The day before competition we were able to successfully pick up one Ewok, cross the first gap, and pick up a second Ewok.

Competition Day

Results

Unfortunately, during the competition day SPARQEE did not perform as expected. During the first round one of our H-bridges got unplugged and by the time we figured out that was the issue we were out of time. Once we got that fixed and checked all the other connectors we thought we were ready for round two and were pretty confident we would at least score 2 points and if we got lucky - 6. Unfortunately SPARQEE didn’t agree with us and we ended up scoring no points at all, although it wasn’t due to not being able to move this time.

SPARQEE on Competition Day

In second round we tape-followed very smoothly to first Ewok, but SPARQEE failed to identify it, and decided to abandon it. Once it abandoned the first Ewok, SPARQEE crossed the gap and tried to identify the second Ewok but failed. We knew that Ewok was detected for split second in each case, since SPARQEE would stop right in front of it, but it would stop detecting Ewoks shortly after. We kept restarting the course until we ran out of time, but each time the same thing would happen.

Upon thorough analysis of the images that were used to detect Ewoks during competition day we noticed that the contrast between the surface and the Ewok wasn't as high as in our test environment, and that was due to uneven lighting in the lecture room during the competition day (front lights were off in order for the audience to see the projector screens).

Takeaways

The key takeaways of this course and the competition can be split into two main categories: technical and project management.

Technical

As a team, we were fairly happy with the way our mechanical and electrical design turned out to be, however there were still avenues for improvement that could have prevented some of the failures during the competition day.

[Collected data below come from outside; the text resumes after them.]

Relaxed crystal structures

BaSe (Fm-3m), relaxed in HSEsol:
{"group": "Fm-3m", "cell": {"a": 6.564}, "sites": [["Ba", "4a", 0, 0, 0], ["Se", "4b", 0.5, 0.5, 0.5]]}

BaO (P63/mmc), relaxed in HSEsol:
{"group": "P6_3/mmc", "cell": {"a": 3.764, "c": 6.632}, "sites": [["Ba", "2a", 0, 0, 0], ["O", "2c", "1/3", "2/3", 0.25]]}

BaO (P63/mmc), relaxed in HSEsol:
{"group": "P6_3/mmc", "cell": {"a": 3.738, "c": 6.526}, "sites": [["O", "2a", 0, 0, 0], ["Ba", "2c", "1/3", "2/3", 0.25]]}

BaCaO2 (P63/mmc), relaxed in HSEsol:
{"group": "P6_3/mmc", "cell": {"a": 3.547, "c": 12.021}, "sites": [["Ca", "2a", 0, 0, 0], ["Ba", "2d", "1/3", "2/3", 0.75], ["O", "4f", "1/3", "2/3", 0.1103]]}

BaSrO2 (P63/mmc), relaxed in HSEsol:
{"group": "P6_3/mmc", "cell": {"a": 3.671, "c": 12.414}, "sites": [["Sr", "2a", 0, 0, 0], ["Ba", "2d", "1/3", "2/3", 0.75], ["O", "4f", "1/3", "2/3", 0.117]]}

BaZnOS (Cmcm), relaxed in HSEsol:
{"group": "Cmcm", "cell": {"a": 3.918, "b": 12.743, "c": 6.046}, "sites": [["Ba", "4c", 0, 0.3933, 0.25], ["Zn", "4c", 0, 0.098, 0.25], ["S", "4c", 0, 0.694, 0.25], ["O", "4a", 0, 0, 0]]}

BaSrO2 (P-6m2), relaxed in HSEsol:
{"group": "P-6m2", "cell": {"a": 3.62, "c": 6.346}, "sites": [["Ba", "1c", "1/3", "2/3", 0], ["Sr", "1f", "2/3", "1/3", 0.5], ["O", "2g", 0, 0, 0.2616]]}

Ba2SrCaO4 (P-3m1), relaxed in HSEsol:
{"group": "P-3m1", "cell": {"a": 3.61, "c": 12.22}, "sites": [["Ca", "1a", 0, 0, 0], ["Sr", "1b", 0, 0, 0.5], ["Ba", "2d", "1/3", "2/3", 0.7564], ["O", "2d", "1/3", "2/3", 0.1076], ["O", "2d", "1/3", "2/3", 0.38]]}

BaMgO2 (I-42d), relaxed in HSEsol:
{"group": "I-42d", "cell": {"a": 5.761, "c": 7.605}, "sites": [["Mg", "4a", 0, 0, 0], ["Ba", "4b", 0, 0, 0.5], ["O", "8d", 0.1672, 0.25, 0.125]]}

BaZnO2 (I-42d), relaxed in HSEsol:
{"group": "I-42d", "cell": {"a": 5.841, "c": 7.164}, "sites": [["Zn", "4a", 0, 0, 0], ["Ba", "4b", 0, 0, 0.5], ["O", "8d", 0.1667, 0.25, 0.125]]}

BaMgS2 (I-42d), relaxed in HSEsol:
{"group": "I-42d", "cell": {"a": 7.147, "c": 8.179}, "sites": [["Mg", "4a", 0, 0, 0], ["Ba", "4b", 0, 0, 0.5], ["S", "8d", 0.1817, 0.25, 0.125]]}

BaSrO2 (R-3m), relaxed in HSEsol:
{"group": "R-3m", "cell": {"a": 3.674, "c": 37.195}, "sites": [["Ba", "6c", 0, 0, 0.3775], ["Sr", "6c", 0, 0, 0.2058], ["O", "3a", 0, 0, 0], ["O", "3b", 0, 0, 0.5], ["O", "6c", 0, 0, 0.0886]]}

BaSrO2 (I41/amd), relaxed in HSEsol:
{"group": "I4_1/amd", "origin": 1, "cell": {"a": 5.297, "c": 10.591}, "sites": [["Ba", "4a", 0, 0, 0], ["Sr", "4b", 0, 0, 0.5], ["O", "8e", 0, 0, 0.2616]]}
Relaxed structures: Co2NiSi6

Films of Co2NiSi6 with (11-20) faces were cut to different thicknesses. Each has the bulk's composition, and bare surfaces. Indices refer to the conventional cell of the ordered crystal (P-3m1). On the cubic axes of the simpler crystal in which Co and Ni aren't told apart, (11-20) is of the type {110}. The in-plane lattice was held at the bulk's, and all atoms relaxed.

The (11-20) surface of Co2NiSi6 (P-3m1), 3.8 Å film, relaxed in LDA (VASP):
18
Lattice="9.1436 0 0 0 6.503 0 0 0 14.8771" pbc="T T F"
Ni 0 3.252 6.415
Co 3.036 1.095 6.455
Co 6.108 5.408 6.455
Si 0.738 1.027 6.563
Si 5.337 1.097 6.575
Si 6.802 3.218 6.575
Si 2.342 3.285 6.575
Si 3.806 5.406 6.575
Si 8.406 5.476 6.563
Si 2.342 0.033 8.302
Si 3.806 2.154 8.302
Si 8.406 2.225 8.314
Si 0.738 4.278 8.314
Si 5.337 4.349 8.302
Si 6.802 6.47 8.302
Co 6.108 2.157 8.422
Co 3.036 4.346 8.422
Ni 0 0 8.462

The (11-20) surface of Co2NiSi6 (P-3m1), 5.6 Å film, relaxed in LDA (VASP):
27
Lattice="9.1436 0 0 0 6.503 0 0 0 16.7541" pbc="T T F"
Si 0.753 1.04 6.462
Co 3.045 1.087 6.526
Si 5.322 1.08 6.545
Si 2.322 3.24 6.527
Ni 0 3.252 6.526
Si 6.821 3.263 6.527
Si 3.822 5.423 6.545
Co 6.099 5.416 6.526
Si 8.391 5.463 6.462
Ni 0 0 8.377
Si 2.316 0.03 8.377
Si 3.815 2.163 8.377
Co 6.124 2.169 8.377
Si 8.389 2.153 8.377
Co 3.019 4.334 8.377
Si 5.328 4.34 8.377
Si 0.754 4.35 8.377
Si 6.827 6.473 8.377
Co 3.045 1.087 10.228
Si 5.322 1.08 10.21
Si 2.322 3.24 10.227
Ni 0 3.252 10.228
Si 6.821 3.263 10.227
Si 3.822 5.423 10.21
Co 6.099 5.416 10.228
Si 0.753 1.04 10.292
Si 8.391 5.463 10.292

The (11-20) surface of Co2NiSi6 (P-3m1), 7.5 Å film, relaxed in LDA (VASP):
36
Lattice="9.1436 0 0 0 6.503 0 0 0 18.6312" pbc="T T F"
Si 0.73 1.006 6.486
Co 3.039 1.095 6.497
Si 5.336 1.104 6.519
Si 6.783 3.209 6.497
Ni 0 3.252 6.451
Si 2.361 3.294 6.497
Si 3.808 5.399 6.519
Co 6.104 5.408 6.497
Si 8.414 5.497 6.486
Si 2.334 0.023 8.334
Si 3.811 2.173 8.348
Si 8.369 2.162 8.294
Si 0.775 4.341 8.294
Si 5.333 4.33 8.348
Si 6.81 6.48 8.334
Co 6.113 2.157 8.424
Co 3.031 4.346 8.424
Ni 0 0 8.484
Ni 0 3.252 10.148
Co 3.031 1.094 10.207
Co 6.113 5.409 10.207
Si 0.775 1.089 10.337
Si 5.333 1.078 10.284
Si 6.81 3.229 10.297
Si 2.334 3.274 10.297
Si 3.811 5.425 10.284
Si 8.369 5.414 10.337
Si 2.361 0.042 12.134
Si 3.808 2.147 12.112
Co 6.104 2.157 12.134
Si 8.414 2.246 12.145
Si 0.73 4.257 12.145
Co 3.039 4.346 12.134
Si 5.336 4.356 12.112
Si 6.783 6.461 12.134
Ni 0 0 12.18

Relaxed structures: MoPt3

In MoPt3, a fraction x of the Mo atoms was replaced by Cr. Every composition used one cell of 8 atoms with 2 of these sites, and the atoms and the lattice relaxed.

MoPt3 (P63/mmc), relaxed in TM (VASP):
{"group": "P6_3/mmc", "cell": {"a": 5.509, "c": 4.587}, "sites": [["Mo", "2c", "1/3", "2/3", 0.25], ["Pt", "6h", 0.1708, 0.3415, 0.75]]}

MoPt3 (P63/mmc), relaxed in r2SCAN+rVV10 (our DFT code):
{"group": "P6_3/mmc", "cell": {"a": 5.508, "c": 4.597}, "sites": [["Mo", "2c", "1/3", "2/3", 0.25], ["Pt", "6h", 0.171, 0.342, 0.75]]}

MoPt3 (P63/mmc), relaxed in vdW-DF-C09 (SIESTA):
{"group": "P6_3/mmc", "cell": {"a": 5.507, "c": 4.579}, "sites": [["Mo", "2c", "1/3", "2/3", 0.25], ["Pt", "6h", 0.1709, 0.3418, 0.75]]}

CrMoPt6 (P-6m2), spin-polarized, relaxed in PBEsol (our DFT code) (doubtful: two programs disagree under PBEsol):
{"group": "P-6m2", "cell": {"a": 5.487, "c": 4.525}, "sites": [["Cr", "1a", 0, 0, 0], ["Mo", "1d", "1/3", "2/3", 0.5], ["Pt", "3j", 0.0059, 0.503, 0], ["Pt", "3k", 0.3306, 0.1653, 0.5]]}

CrMoPt6 (P-6m2), spin-polarized, relaxed in TM (VASP):
{"group": "P-6m2", "cell": {"a": 5.493, "c": 4.54}, "sites": [["Cr", "1a", 0, 0, 0], ["Mo", "1d", "1/3", "2/3", 0.5], ["Pt", "3j", 0.0053, 0.5026, 0], ["Pt", "3k", 0.3322, 0.1661, 0.5]]}

CrMoPt6 (P-6m2), spin-polarized, relaxed in r2SCAN+rVV10 (our DFT code):
{"group": "P-6m2", "cell": {"a": 5.497, "c": 4.562}, "sites": [["Cr", "1a", 0, 0, 0], ["Mo", "1d", "1/3", "2/3", 0.5], ["Pt", "3j", 0.0056, 0.5028, 0], ["Pt", "3k", 0.3336, 0.1668, 0.5]]}

CrMoPt6 (P-6m2), spin-polarized, relaxed in HSE06 (our DFT code) (doubtful):
{"group": "P-6m2", "cell": {"a": 5.511, "c": 4.567}, "sites": [["Cr", "1a", 0, 0, 0], ["Mo", "1d", "1/3", "2/3", 0.5], ["Pt", "3j", 0.0062, 0.5031, 0], ["Pt", "3k", 0.3364, 0.1682, 0.5]]}

CrMoPt6 (P-6m2), spin-polarized, relaxed in vdW-DF-C09 (SIESTA):
{"group": "P-6m2", "cell": {"a": 5.492, "c": 4.52}, "sites": [["Cr", "1a", 0, 0, 0], ["Mo", "1d", "1/3", "2/3", 0.5], ["Pt", "3j", 0.0057, 0.5029, 0], ["Pt", "3k", 0.3303, 0.1651, 0.5]]}

CrPt3 (P63/mmc), spin-polarized, relaxed in r2SCAN (our DFT code):
{"group": "P6_3/mmc", "cell": {"a": 5.472, "c": 4.606}, "sites": [["Cr", "2c", "1/3", "2/3", 0.25], ["Pt", "6h", 0.167, 0.3339, 0.75]]}

CrPt3 (P63/mmc), spin-polarized, relaxed in TM (VASP):
{"group": "P6_3/mmc", "cell": {"a": 5.448, "c": 4.502}, "sites": [["Cr", "2c", "1/3", "2/3", 0.25], ["Pt", "6h", 0.1677, 0.3354, 0.75]]}

CrPt3 (P63/mmc), spin-polarized, relaxed in r2SCAN+rVV10 (our DFT code):
{"group": "P6_3/mmc", "cell": {"a": 5.455, "c": 4.578}, "sites": [["Cr", "2c", "1/3", "2/3", 0.25], ["Pt", "6h", 0.167, 0.3341, 0.75]]}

  1. More robust methods of connecting important electrical components, such as motors and h-bridges
  2. Keeping important electrical components easily accessible, however also protected enough from other moving parts of the assembly. As an example, our basket lifting mechanism somewhat interfered with the internal wiring and might’ve been a cause for the disconnected h-bridge in round one.
  3. Due to going for modular design with our circuitry we sacrificed compactability, which resulted in our robot having larger chassis and therefore being not as maneuverable.
  4. Certain parameters in our code, such as gap crossing speed, ramp climbing speed, and stopping time, would change drastically as the battery voltage decrease. This caused some indeterminacy in our robot’s behaviour. In hindsight there were a few things that we could have done - downregulate voltage of the main battery to the acceptable value that we new the battery would never fall down to, or, dynamically monitor the charge of the battery and adjust the the necessary values by some power multiplier.

Project Management

There were two main strategies used for tackling this project:

  1. Each person in a group was assigned a specific major component of the robot based on their strength - either mechanical design, electrical design, software design, or manufacturing.
  2. Each person was assigned many different tasks from various major components, such that each group member got to do some mechanical design, some software, some hardware, and some manufacturing.
Our team decided to go with approach two, since we believed it gave us a greater chance of learning various aspects of robot design, and after all that is the main goal of the course - to learn. However, approach number one does seem to be more efficient in producing a product in a shorter time frame.